The ghost of tweets past just cost Teen Vogue a multimillion dollar advertising deal and now their editor in chief is hanging by a thread.
Ulta Beauty, a $7.4 billion cosmetics and skin care company, has officially halted their Teen Vogue advertising agreement after anti-Asian controversy emerged from the shadow and the internet trolls struck. On Friday March 12, the Condé Nast-owned publication announced that it hired Axios reporter Alexi McCammond as chief editor.
McCammond is in the fire for her “racist” tweets about Asians back in 2011. Though she apologized two years ago, her recent affiliation with the super wokies over at Teen Vogue has caused her politically-incorrect tweets to resurface.
The tweets in question have since been deleted but their impact seems to continue to haunt McCammond. She complained that she’d been “outdone” by Asians, criticized “asian eyes” and was upset when she received a 2/10 on her chemistry homework from a “stupid asian T.A.” Unwarranted tweets to say the least and nonetheless offensive.

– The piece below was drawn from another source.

low-density amorphous InGaZnO<sub>4</sub> (5.24 g/cm³), O atom (bonded to 3 In and 1 Zn at 2.04 to 2.16 Å), pristine structure from quench run 4; r2SCAN with semicore states (remark: such values missed their lab check; a learned potential made the glass); ¹⁷O quadrupolar coupling constant C_Q -0.83 MHz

DFT results

* Mg2ZnP2 (No. 156): DFT-r2SCAN max. phonon frequency 408 cm⁻¹, highest Γ-point LO phonon wavenumber 408 cm⁻¹, centroid of the phonon DOS 216 cm⁻¹, ΘD from the first moment of the phonon DOS 414 K, width of the largest phonon bandgap 7 cm⁻¹, zero-point vibrational energy 40.1 meV/atom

Back in 2019, she apologized after being dragged for her comments but she recently had to apologize again. She’s posted her apology on her personal Instagram and Twitter in a lengthy note to the Teen Vogue community expressing how “deeply sorry” she is for her “hurtful and inexcusable language.”
Though McCammond seemed sincere and made clear her intentions to help the AAPI (Asian and Pacific Islander) community, her apology was insufficient.

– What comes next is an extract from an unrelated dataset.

| formula | space group | system | lab value | theory | remark | result |
|---|---|---|---|---|---|---|
| HgCd$_5$Se$_2$Te$_4$ | P3m1 | - | - | Stillinger-Weber (force field) | without LO-TO splitting | top zone-centre optical mode 238 cm-1 |
| InP | - | -1.2% biaxial strain in the (001) plane | unstrained InP (F-43m): volume = 25.27 Å³/atom (diffraction) | PBEsol | - | V/N 25.1 Å³ per atom |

Ulta Beauty had plans to spend seven figures in advertising for Teen Vogue but even despite McCammond’s apology on the decade old anti-Asian tweets, they have chosen to halt further partnership plans with Condé Nast. Ulta released a statement to Daily Beast regarding their retraction decision:
Diversity and inclusion are core values at Ulta Beauty—and always have been,” the spokesperson said. “Our current spend with Teen Vogue is paused as we work with Condé Nast to evaluate the situation and determine next steps regarding our partnership.”
Since the incident developed and came into scope, numerous Teen Vogue employees wrote a letter to Condé Nast’s management team expressing their concern and there’s even been a change.org petition to remove McCammond as a Teen Vogue figurehead.
While Teen Vogue has no room to talk about unnecessary and disgusting posts, it is interesting that they might fire McCammond before she even starts. Cheers to Ulta though since Teen Vogue doesn’t need anymore PR for the garbage content they publicize. As McCammond ended her letter “to better days ahead.”